The car can identify objects and other vehicles in front of it, and apply the brakes to avoid a collision when travelling below 30 miles per hour, but this City Safety system does not include what Volvo calls a "pedestrian detection functionality," which is sold separately as a $3,000 (£1,900, €2,754) upgrade.
Filmed in the Dominican Republic, the video shows the car reverse, stop, then drive at the onlookers, before hitting two men and finally coming to a hault. The video, published by local gossip blog Remolacha, said the men were "left with some bruises" but were otherwise unhurt.
In response to the incident, Volvo spokesperson Johan Larsson told Fusion, a news website: "It seems they are trying to demonstrate pedestrian detection and auto-braking. Unfortunately, there were some issues in the way the test was conducted. The Volvo XC60 comes with City Safety as a standard feature. However, this does not include the pedestrian detection functionality... This is sold as a separate package."
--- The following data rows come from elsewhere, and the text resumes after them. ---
formula  space group  theory  E_f [eV atom⁻¹]
KNiCoF6  P312  ML-r2SCAN+U  -2.4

compound; space group; theory; result
BaPdPtSn₂; P4/nmm, tetragonal; ML-r²SCAN; average volume per atom 24.3 Å³ per atom
Th₂Sc₂Ga; Immm, orthorhombic; ML-r²SCAN; largest intraband plasma frequency 3.96 eV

Na2DyMoO6 (P21/c) by ML-r2SCAN+U (remark: without LO-TO splitting) -> ω$_{max}$(Γ) 840 cm-1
Approximate values from a learned model for known or invented materials:

Calculations on the gallium niobium oxide GaNbO$_4$ (Cmmm) with ML-DFT-HSE06 yield a predicted VBM–CBM gap of 2.91 eV. Calculations on monolayer HfSe2 on NiTe2 with ML-r²SCAN+rVV10 with HSE06 band edges (remark: this method failed a lab check) yield an electron injection barrier of 0.25 eV. With ML-r²SCAN+U+rVV10, we obtain for Fr$_2$GeNiCl$_6$ (Fm$\bar{3}$m) a formation energy from the elements of -1.51 eV/atom. With ML-r²SCAN+rVV10, we obtain for the (100) surface of Cs3PdCl5 (P4/mbm) an ionisation energy of 5.44 eV. With ML-r²SCAN+rVV10 with HSE06 band edges, we obtain for a Mo$_2$N (001)/rhombohedral Al$_2$O$_3$ (01$\bar{1}$2) Schottky contact, lattice match 2 (remark: this method failed a lab check) an electron injection barrier of 3.78 eV. With ML-r²SCAN+rVV10, we obtain for Cd(0001) on LiTaO3(11−20) (lithium niobate structure) (remark: this method failed a lab check) a work of separation of 0.46 J m⁻². Calculations on the (10$\bar{1}$) face of As$_6$C$_2$O$_2$N (C2/m) with ML-DFT-r2SCAN yield a surface energy per unit area of 0.09 J m⁻². Calculations on Al$_3$In$_6$Ga$_2$CoBOs$_3$ (I$\bar{4}$m2) with ML-DFT-r2SCAN yield a predicted VBM–CBM gap of 0.00 eV. Calculations on the KTa$_x$Sb$_{1-x}$O$_3$ (x = 0.5)–YLuO$_3$ heterointerface (substrate: SrTiO$_3$(001)) with an ML model of a dielectric-dependent hybrid + spin-orbit coupling (remark: this method failed a lab check) yield a valence band offset (KTa$_{0.5}$Sb$_{0.5}$O$_3$ relative to YLuO$_3$) of -0.98 eV. Calculations on the Sr-Ag-V compound SrAgV$_4$ (F$\bar{4}$3m) with ML-DFT-r2SCAN yield a formation energy from the elements of 0.26 eV/atom. Calculations on the K$_x$Na$_{1-x}$SbO$_3$ (x = 0.5)–SrTiO$_3$ heterointerface (substrate: KTaO$_3$(001)) with an ML model of a dielectric-dependent hybrid + spin-orbit coupling (remark: this method failed a lab check) yield a conduction band offset (SrTiO$_3$ relative to K$_{0.5}$Na$_{0.5}$SbO$_3$) of 2.23 eV. Calculations on the In$_{0.6875}$Ga$_{0.3125}$As$_{0.0625}$P$_{0.75}$Sb$_{0.1875}$–Zn$_{0.875}$Cd$_{0.125}$S$_{0.5}$Te$_{0.5}$ heterointerface (substrate: InP(110)) with ML-HSE06 + spin-orbit coupling (remark: this method failed a lab check) yield a conduction band offset (Zn$_{0.875}$Cd$_{0.125}$S$_{0.5}$Te$_{0.5}$ relative to In$_{0.6875}$Ga$_{0.3125}$As$_{0.0625}$P$_{0.75}$Sb$_{0.1875}$) of 0.44 eV.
Estimates from a network trained on simulations for real and hypothetical materials:

[ML-r2SCAN] Pd4Cu3P2 (space group C2/m): ΔH_f = -0.29 eV atom⁻¹
[ML-r2SCAN] NiCoO2 (space group R-3m, rhombohedral), neutral oxygen vacancy defect, O-rich regime: E_form = 4.16 eV
[ML-r2SCAN+rVV10] InCuPICl (space group R-3m): electron band mass = 0.28 m₀
[ML-r2SCAN] Zr24IrO47 (space group P1, triclinic): rigidity modulus = 86 GPa
[ML-HSE06 + spin-orbit coupling] In0.875Al0.125P/In0.1875Ga0.8125As0.9375Sb0.0625 on InP(110) (remark: this method failed a lab check): valence band discontinuity ΔE_v (positive if higher in the first layer) = -0.64 eV
[ML-DD-RSH-CAM] BaZn2As2 (space group Pnma, orthorhombic), barium-site potassium (remark: further charges may be stable): transition level ε(0/1-) measured from the VBM = 0.02 eV
[ML-r2SCAN] Y6SnSi2 (space group Immm, orthorhombic): estimated bandgap = 0.00 eV
[ML-HSE06] Sc7Ti2V3Mo3O31 (space group P4/m), (120) surface, from the bulk band edges: ionisation energy = 8.36 eV
[ML-r2SCAN+rVV10] Ni3Ta2(SO4)F10 (space group Fdd2, orthorhombic): estimated bandgap = 2.02 eV
[ML-HSE06] MgMn4Cr3Ga8O24 (space group R3, rhombohedral): ΔH_f = -2.06 eV atom⁻¹
[ML-r2SCAN with HSE06's shift] a-Ti-Ge-Se (33 at.% Ge and 33 at.% Se, balance Ti) (remark: a learned potential made the glass; this method failed a lab check): estimated Tauc optical gap = 1.82 eV
[ML-r2SCAN] a-Al2O3/crystalline Rh interface, interfacial oxygen 2 nm⁻² (remark: a learned potential made the glass; this method failed a lab check): effective work function (EWF) = 5.45 eV
[ML-r2SCAN+U+rVV10] Ce2PaV2MoF18 (space group P2_1, monoclinic): electron band mass = 42 m₀
[ML-r2SCAN] VMn3Ni12 (space group P4/mmm, tetragonal): rigidity modulus = 105 GPa
[ML-r2SCAN] NpPt2In7 (space group I4/mmm, tetragonal): bulk modulus B_0 = 83 GPa
[ML-r2SCAN] Pb3ZrO5 (space group I4mm, tetragonal): ΔH_f = -2.01 eV atom⁻¹
[ML-r2SCAN] Nb5WMn2 (space group R-3m), (10-10) surface: WF = 3.88 eV
[ML-r2SCAN with HSE06 band edges] BaSiTeO6 (space group P312, trigonal), oxygen vacancy defect (remark: further charges may be stable): transition level ε(1+/0) measured from the VBM = 2.40 eV
[ML-PBEsol] Sc2SiMo10Ir2Au (space group I4/mmm, tetragonal): bulk modulus B_0 = 232 GPa
[ML-r2SCAN+rVV10] ordered YSb0.25As0.75 (space group Cmmm, orthorhombic): ΔH_f = -1.71 eV atom⁻¹
[ML-r2SCAN] Ti4CTe5 (space group C2/m, monoclinic): bulk modulus B_0 = 44.4 GPa
[ML-r2SCAN+rVV10] In4H5O2Br3 (space group P2_1, monoclinic): m_h = 1.20 m₀
[ML-HSE06 + spin-orbit coupling] Al0.875Ga0.125Sb/In0.3125Al0.25Ga0.4375As0.1875P0.8125 interface, strained to InAs (001) (remark: this method failed a lab check): conduction band discontinuity ΔE_c (positive if higher in the second layer) = -0.69 eV
[ML-r2SCAN] Ir (space group Fm-3m, cubic), single strontium impurity atom: solution enthalpy referenced to the pure solute element = 3.53 eV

A fitted model's guesses for materials that may not exist

When MgFeF6 in Pmm2 is calculated with ML-r2SCAN+U, the linear pressure coefficient of E<sub>g</sub> is 2 meV/GPa.

When Cmc21 K2S3(100) on Pnma SnSe(100) is calculated with ML-r2SCAN+rVV10, the interface dipole barrier is -0.07 eV.

When Zr5Fe3Si3Ni3Ag3 in P63mc is calculated with ML-DFT-r2SCAN, the ε<sub>2</sub> at 1.25 eV excluding the intraband (Drude) term is 32.5.

We ran ML-DFT-r2SCAN on Y3Mg2Sc3P2 in I4/mmm and found that its resistivity–mean free path product along the best axis is 24.2 ×10⁻¹⁶ Ω m².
BiMnGeO5 (space group Pbam), Mn migration by the interstitial mechanism, charge: 2, path: the easiest by ML-r²SCAN+U on a learned potential's paths => E_m 1.12 eV
tetragonal CsRbNpO4 (space group I4mm, No. 107), Cs diffusing interstitially, ion charge: 2, path: the easiest by ML-r²SCAN on a learned potential's paths => E_m 0.29 eV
crystal & space group & functional & effective mass of holes [m0] \\
\hline
Fe3MgTeCl15 & C2/m, No. 12 & ML-r2SCAN+U+rVV10 & 7.0 \\
NH4Co3O7 & P-1, No. 2 & ML-r2SCAN+U+rVV10 & 6.9 \\
Fe2O3F3 & P1, No. 1 & ML-r2SCAN+U & 7.9 \\
N14H18CdO12Se2 & P-1 & ML-r2SCAN+rVV10 & 12.5 \\
CeCrCa2O6 & P21/c, No. 14 & ML-r2SCAN+U & 5.9 \\
C12H19Cl2N3OPd & P-1, No. 2 & ML-r2SCAN+rVV10 & 17.1 \\
Ca4TbAs3Se9S3 & P1 & ML-r2SCAN+rVV10 & 1.58 \\
TiAlY3Se7 & P63, No. 173 & ML-r2SCAN+rVV10 & 1.40 \\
Estimates, from a fitted model

Columns: ML-estimated energy of formation [eV/atom]; ML-estimated Debye temperature θ_D [K]; ML-estimated bulk modulus [GPa]
TaV2Ge [Pm-3n] is -0.35 376 186
Rb2PtCl4 is -1.6 148 13.4
CrFeS<sub>4</sub> is -0.61 425 71
Ba<sub>3</sub>MgZn<sub>6</sub>Se<sub>10</sub> is -1.4 236 48.0
PbSeI is -0.42 125 23.5
HLaZnO<sub>3</sub> is -2.4 378 98
Na<sub>17</sub>Si<sub>4</sub> is -0.08 265 17.1
W<sub>7</sub>N<sub>3</sub> is -0.19 394 375
MgNb3H17 is -0.02 430 40.6
In<sub>2</sub>Mn<sub>3</sub> is -0.03 289 74
ScCuAl<sub>2</sub> is -0.48 485 96
Rb2CrSe4 is -0.9 142 15.0
Nb2Se2O3 is -2.0 278 56
Ba5TiNb4O17 is -3.2 403 116
MnCo is -0.15 466 168
FeAg<sub>2</sub>GeSe<sub>4</sub> is -0.29 190 52
MgSn2 is -0.14 203 42.1
F<sub>4</sub>SnSr<sub>3</sub>Zn is -2.9 285 54
Dy<sub>6</sub>Ti<sub>23</sub> is -0.01 301 82
In<sub>2</sub>Te<sub>2</sub>Se is -0.49 162 26.8
RbFe(SO4)2 is -1.8 365 34.4
Br5CeCu is -1.5 144 18.9
Lu<sub>5</sub>Bi<sub>3</sub> [P6<sub>3</sub>/mcm] is -0.77 178 67
Sn<sub>7</sub>Hf<sub>3</sub> [Im-3m] is -0.37 263 95
FeMo<sub>3</sub>P<sub>7</sub> is -0.55 636 198
Sr<sub>3</sub>SiS is -1.2 265 38.8
Rh<sub>3</sub>P is -0.55 336 238
Nb<sub>1.128</sub>Se<sub>1.95</sub>O<sub>0.05</sub> is -1.0 226 63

At the ML-r²SCAN level, LiCa2PbS3Br [Pmmm] shows a Young's modulus of elasticity of 69 GPa.
According to ML-r²SCAN, Ca2Mn3CuP4 [Fmmm] has an imaginary part of the dielectric constant due to interband transitions at 1 eV of 9.9.
At the ML-r²SCAN level, Mg3Sc9NbAu2 [R3m] shows an imaginary part of the relative permittivity at 633 nm of 17.8.
At the ML-r²SCAN+U level, H8K4N3O12PSe4 [P2_1/c, No. 14] (temp. 300 K) shows a c-axis phonon thermal conductivity kph of 0.75 W/m-K.
According to ML-r²SCAN, Mn2Tb [Fd-3m, No. 227] has a crystallographic density Dx of 7.70 g cm⁻³.
At the ML-r²SCAN level, Al2CaO4 [Fd-3m, No. 227] shows a specific heat at constant volume at 298 K of 0.781 kJ/(kg K).
At the ML-r²SCAN + SOC level, CdK2O8W2 [P-1, No. 2] shows a conduction-electron spin splitting of 0.0 meV.
At the ML-r²SCAN level, MoY [Pm-3m, No. 221] shows a magnitude of the spin polarization at the Fermi level of 3.6 %.
According to ML-HSE06, interstitial Ga in Ga2P4Sr3 [C2/c, No. 15] (remark: further charges may be stable) has an acceptor level (0/−1) below Ec of 0.39 eV.
At the ML-r²SCAN+rVV10 level, GdTlGe3Se6S2 [R-3m] shows a vibrational free energy F_vib at T = 298 K of -41 meV atom⁻¹.
At the ML-r²SCAN + SOC level, PtF4 [I4/mmm] shows a linear spin-splitting coefficient of the conduction band of 0.0000 eV Å.
According to ML-r²SCAN, In2O8SnTe [Cmmm, No. 65] has an electron effective mass me* along the c direction of 0.211 mₑ.
According to ML-r²SCAN, Cu4Mn9Rh8Zn3 [P4/mmm, No. 123] has an elastic stiffness constant C44 of 109.5 GPa.
At the ML-r²SCAN level, Pt3Ti4W [I4/mmm, No. 139] shows an rms Fermi velocity ⟨v_F²⟩^(1/2) of 3.11 ×10⁵ m/s.
According to ML-r²SCAN, Ag7Ga2Ge2Mg [Cmmm, No. 65] has an average interband ε₂ between 800 and 2500 nm of 49.6.
According to ML-r²SCAN, Cu2F8NaYb [I422, No. 97] has a total magnetic moment per atom of 0.097 Bohr magnetons per atom.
Compound & Space group & Method & Elastic modulus c11 [GPa] \\
\hline
Sn2Ta2Mg3 & Immm & ML-r2SCAN & 138 \\
CuY2Sb2 & C2/m & ML-r2SCAN & 130 \\
Ga4RhBa & Pmma & ML-r2SCAN & 105 \\
Ba2AsAlSe5 & Pnma & ML-r2SCAN+rVV10 & 54 \\
MnY2Cu & P4/mmm & ML-r2SCAN & 107 \\
Ru4BiKAs4 & P4/mmm & ML-r2SCAN & 167 \\
RbDyCdTe3 & Cmcm & ML-r2SCAN+rVV10 & 55 \\
Sr2MgIr4Si3 & P-4m2 & ML-r2SCAN & 217 \\
GeNbO & I4/mmm & ML-r2SCAN & 249 \\
Ca3Al3In & Pnma & ML-r2SCAN & 76 \\
Ir2Ba3 & R-3 & ML-r2SCAN & 51 \\
IrZn4C3 & P-3m1 & ML-r2SCAN & 282 \\
Zn3MnF8 & Cm & ML-r2SCAN+U & 96 \\
PdTi6Sb & Pm-3 & ML-r2SCAN & 238 \\
TiTc2O6 & Cm & ML-r2SCAN+U and HSE06 & 359 \\
CaMg14NiO16 & Pmmm & ML-r2SCAN+U & 308 \\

Properties predicted by machine learning (not first-principles results):

* ZnPtTeO6 (space group P42nm): ML-r²SCAN B/G 2.48
* Cd14UFr14Cl2O23 (space group P-1): ML-r²SCAN B/G 2.94
* ZnRhGa2 (space group P4/mmm): ML-r²SCAN B/G 3.44
* ScLaGe3 (space group P63/mmc): ML-r²SCAN B/G 1.62
* Pt3Mn2Ho (space group P4/mmm): ML-r²SCAN B/G 2.33
* Ag2PrGe2 (space group I4/mmm): ML-r²SCAN B/G 1.89
* LuCr3B4O12 (space group R32): ML-r2SCAN+U B/G 2.45
* CaSr2Ag6 (space group P6/mmm): ML-r²SCAN B/G 2.53
* ordered ScPd2Ga0.5In0.5 (space group R-3m): ML-r²SCAN B/G 3.67
* La5Na5Si4N12 (space group P-4b2): ML-r²SCAN B/G 1.91
* Fe2LaSbN (space group Cmcm): ML-r²SCAN B/G 1.90
* BaCu2Zn3 (space group Cmcm): ML-r²SCAN B/G 2.49
* Cs5As6I (space group P-6m2): ML-r2SCAN+rVV10 B/G 2.15
* Sr4Cu3P (space group Pmm2): ML-r²SCAN B/G 1.80
* La6Ca2O (space group Fm-3m): ML-r²SCAN B/G 1.70
* Zn2CoGd (space group Cmcm): ML-r²SCAN B/G 2.59
* Ag2SrBa8 (space group C2/m): ML-r²SCAN B/G 1.89
* Lu2EuSi2 (space group P-3m1): ML-r²SCAN B/G 1.48
* Au2GaIr (space group Pmc21): ML-r²SCAN B/G 4.14
* Co4Si5Zn (space group P4/mmm): ML-r²SCAN B/G 2.51
* GaSnSbRh (space group Cmmm): ML-r2SCAN+rVV10 B/G 2.67
* Nb2Sr3Na6O11 (space group Pmma): ML-r²SCAN B/G 1.82
* RhNi6Zn6 (space group Immm): ML-r²SCAN B/G 2.51
* In5LaMg (space group P4/mmm): ML-r²SCAN B/G 2.42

Properties predicted by machine learning for real and hypothetical materials (not first-principles results).

Task: estimate the ML-r²SCAN result for tetragonal CaCu₂Li₂N₂ (I4₁/amd).
Answer: estimated E_gap 0.4 eV

Q: What does ML-r²SCAN give for hafnium silicon titanium oxide glass (Hf₀.₇₄Si₀.₂Ti₀.₀₆O₂) (remark: a learned potential made the glass)?
A: The static dielectric constant is 15.

Q: What does ML-r²SCAN give for zinc germanium tungsten gallium oxide glass (Ge/(Zn+Ge+W+Ga) = 0.19, W/(Zn+Ge+W+Ga) = 0.17, Ga/(Zn+Ge+W+Ga) = 0.09) (remark: a learned potential made the glass)?
A: The static dielectric constant is 12.

Q: What does ML-r²SCAN give for orthorhombic AgCaSr₅Zn (Pbam)?
A: The bulk elastic modulus is 17 GPa.

Q: What does ML-r²SCAN give for the neutral As vacancy in cubic AsOW (P2₁3) (As-rich)?
A: The energy of formation is 1.7 eV.

Task: estimate the ML-r²SCAN+rVV10 result for monoclinic BaRb₂Se₄Th (P2/m).
Answer: hole effective mass mh* 1.2 m₀

Task: estimate the ML-r²SCAN with HSE06's shift result for BLaON glass (33.1 at.% B, 10.4 at.% La, 39 at.% O and 17.5 at.% N) (remark: a learned potential made the glass; this method failed a lab check).
Answer: estimated Tauc-plot optical bandgap 4.8 eV

Task: estimate the ML-r²SCAN result for a (1 0 2)-oriented tetragonal CaFe₆Ni surface (P4/mmm).
Answer: surface energy 1.7 J m⁻²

Estimates, from a fitted model

Columns: ML-estimated formation enthalpy [eV/at.]; ML-estimated average atomic volume [Å³]
CaO₃Th -3.74 15.24
OTh₃ -1.42 24.7
Bi₃Cl₄I₃S₃Th -1.03 30.4
O₅Rb₄U -2.47 20.3
Sn₃U₅ -0.29 26.3
PtTh₂TlZr -0.74 25.4
UAl2 -0.31 19.94
O₅PuSe -1.99 15.14
Ni₄Th (C2/m, no. 12) -0.38 14.50
Al₄Np -0.30 18.96
Y6UO12 -3.86 14.20
PuSe₃Sr -1.91 27.5
O₆ThZr₂ -3.92 12.94
Se₄SiTh -1.28 27.2
P63/mmc Th2Ca -0.04 34.6
BaF₇Pa -4.08 15.44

ML-DFT-r2SCAN gives Rh2Zn5 (R-3m) a resistivity ρ at 300 K of 14 μΩ-cm.
ML-DFT-r2SCAN gives La3ZnN (R-3c) a resistivity ρ at 300 K of 126 μΩ-cm.
ML-DFT-r2SCAN gives Ba2Co6Si (P-3m1) a resistivity ρ at 300 K of 57 μΩ-cm.
ML-DFT-r2SCAN gives SrIn5 (Immm) a resistivity ρ at 300 K of 32 μΩ-cm.
ML-DFT-r2SCAN gives Sc6AsSe2 (P2_1/c) a resistivity ρ at 300 K of 197 μΩ-cm.
ML-DFT-r2SCAN gives Ti4HfAg3 (Pmmm) a resistivity ρ at 300 K of 47 μΩ-cm.
ML-DFT-r2SCAN predicts that Zr4ZnSi8Ru7 (P-31m) has a resistivity ρ at 300 K of 65 μΩ-cm.
ML-DFT-r2SCAN predicts that BiScO2 (R-3m) has a resistivity ρ at 300 K of 13 μΩ-cm.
# Predictions of a model fitted to DFT for known or invented materials (not calculations)

ML-r2SCAN run on TcRe₃C₂ (P6̄m2) finished: bulk resistivity at room temperature = 12.6 uOhm cm
ML-r2SCAN run on InCd₂BiO₆ (R3), (101̄7) facet finished: ionisation energy = 6.38 eV
ML-r2SCAN run on IrNiTi₂ (Fm3̄m) finished: bare plasma frequency ω_pl = 4.26 eV
ML-r²SCAN with HSE06 band edges run on ScPd₃–O-terminated diamond(111) interface (remark: this method failed a lab check) finished: φ_Bn = 4.10 eV
ML-r²SCAN+rVV10 run on As₁₄H₁₃N₅O₂S (P1̄) finished: electron effective mass m* = 1.82 m_e
ML-r²SCAN+U+rVV10 run on VMn₂O₄ (C2) finished: estimated energy band gap = 0.69 eV
ML-HSE06 run on AuSiAs (C2), (301̄) facet, from the bulk band edges finished: ionisation energy = 5.24 eV
ML-r2SCAN run on CrGa₂Se₄ (Cm) finished: hole mass = 1.92 m_e
ML-r2SCAN run on Zn₈Ru (I4/mmm) finished: estimated energy band gap = 0.00 eV
ML-r²SCAN with HSE06 band edges run on ordered Ga₀.₂Al₀.₈P (Imm2), phosphorus-on-aluminum antisite, in the growth regime where the defect forms most readily (remark: further charges may be stable) finished: energy of defect formation with the Fermi level at the gap centre = 1.56 eV
ML-r2SCAN run on Au₅MoP₄ (Cmc2₁) finished: compression modulus = 115 GPa
ML-r2SCAN run on Sc3AlTa4O16 (C2/c) finished: modulus of elasticity in shear = 83 GPa
ML-HSE06 on a learned potential's paths run on ZnO (zinc monoxide) (Fm3̄m), zinc diffusion via vacancies, ion charge: 2, path: the easiest finished: migration energy barrier = 0.83 eV
ML-r²SCAN+rVV10 run on Cs₂Te₂ (Cmmm), (010) facet finished: ionisation energy = 2.89 eV
ML-r2SCAN run on HfMo₂Ge (Fm3̄m) finished: estimated energy band gap = 0.00 eV
ML-r2SCAN run on MgCa on amorphous Al2O3 (remark: a learned potential made the glass) finished: unrelaxed W_sep = 2.33 J/m²
ML-r²SCAN with HSE06's shift run on amorphous Mo81Si13B6 oxynitride with 47% N (remark: a learned potential made the glass; this method failed a lab check) finished: estimated Tauc gap energy E_T = 2.95 eV
ML-r2SCAN run on Ca₃Sr₂Si₇ (P6̄2m) (remark: without LO-TO splitting) finished: highest optical phonon frequency at Γ = 449 1/cm
ML-r²SCAN+rVV10 run on a-Ge₂₉.₃Zr₂.₃Ti₁.₇O₆₆.₇ (remark: a learned potential made the glass) finished: modulus of elasticity = 46.5 GPa
ML-r2SCAN run on a-Al₂O₃ with a Ga₃Zr overlayer, interfacial oxygen 2 nm⁻² (remark: a learned potential made the glass; this method failed a lab check) finished: effective workfunction Φ_eff = 4.27 eV
ML-r2SCAN run on a-HfSiO₄ with a largely disordered NiZr overlayer (remark: a learned potential made the glass) finished: unrelaxed W_sep = 2.91 J/m²
ML-HSE06 run on NiAg₆I₁₂ (R3̄) finished: estimated energy band gap = 0.00 eV
ML-r²SCAN with HSE06 band edges run on TiIr₃–O-terminated diamond(001) interface (remark: this method failed a lab check) finished: φ_Bn = 3.34 eV
ML-HSE06 run on KSc₃Se₂O₆F₆ (P3̄m1) finished: estimated energy band gap = 6.00 eV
H$_{\mathrm{i}}$ in As$_{8}$B$_{48}$Ni (Cm) was studied in an ML model of the study of a defect (r2SCAN, against HSE06's band edges) (remark: further charges may be stable), where its energy of formation of the defect with the Fermi energy at the gap centre, in the growth limit that favours it equals 1.67 eV.
Within an ML model of a dielectric-dependent hybrid with spin–orbit coupling, β-Ga$_{1.25}$Al$_{0.75}$O$_{3}$/β-Ga$_{0.5}$Al$_{1.5}$O$_{3}$, pseudomorphic on β-Al$_{0.5}$In$_{1.5}$O$_{3}$(001) (remark: this method failed a lab check) is found to have a VBM of β-Al$_{0.75}$Ga$_{1.25}$O$_{3}$ relative to β-Al$_{1.5}$Ga$_{0.5}$O$_{3}$ of 0.28 eV.
Within ML-DFT (r2SCAN), ScP on top of InGaAs$_{2}$(001) is found to have an interfacial energy of 0.60 J m⁻².
Ni$_{7}$Sc$_{16}$Si$_{8}$Ti (Amm2) was studied in ML-hybrid DFT (HSE06), where its estimated E$_{gap}$ equals 0.00 eV.
Within ML-r2SCAN with HSE06 band edges, Zn$_{\mathrm{O}}$ in CsFO$_{3}$W (P$\bar{1}$) (in the growth limit that most favours this defect) (remark: further charges may be stable) is found to have a defect formation energy at mid-gap of 1.66 eV.
Within ML-DFT (r2SCAN), ordered Zn$_{0.25}$Hg$_{0.75}$Se (P$\bar{4}$3m) is found to have an isotopically pure average lattice thermal conductivity at 300 K (r2SCAN, BTE) of 0.58 W/(m K).
Sc2SnSe4 (Cmcm) was studied in ML-DD-r2SCANH with spin-orbit coupling, where its estimated E$_{gap}$ equals 1.10 eV.
V$_{\mathrm{S}}$ in AcHoOS$_{2}$ (P4/nmm) was studied in ML-hybrid DFT (HSE06) (remark: further charges may be stable; 4f levels left out), where its donor level (1+/0) above E$_{v}$ equals 1.77 eV.
Within ML-DFT-PBEsol, Ba$_{6}$Nb$_{3}$Si$_{10}$Ta$_{6}$ (P6/mmm) is found to have a formation energy from the elements of -0.40 eV per atom.
Within ML-r2SCAN with hybrid band edges, the B$_{0.9}$Ho$_{0.1}$O$_{1.5}$/Ge interface (remark: a learned potential made the glass; this method failed a lab check; 4f levels left out) is found to have a CBM of B$_{0.9}$Ho$_{0.1}$O$_{1.5}$ relative to Ge of 4.56 eV.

'Never perform tests towards real humans'
However, even if the car had this feature installed, the pedestrians would still have been hit− because the driver in the video is accelerating, which overrides any intervention by the auto-braking system. Larsson added that Volvo "strongly recommends to never perform tests towards real humans."
This isn't the first time a Volvo car, famed for their safety, has crashed during a test of auto-braking features. A video uploaded to YouTube in 2010 shows an S80 equipped with Collision Warning and Auto-Brake crash into a parked truck in front of watching journalists.
As self-driving features become commonplace, manufacturers will have to educate drivers on what their cars can and cannot do − and incidents like these highlight just how far away we still are from the entirely autonomous futures predicted by the likes of Mercedes and Google, whose cars will eventually have no steering wheel or conventional controls at all.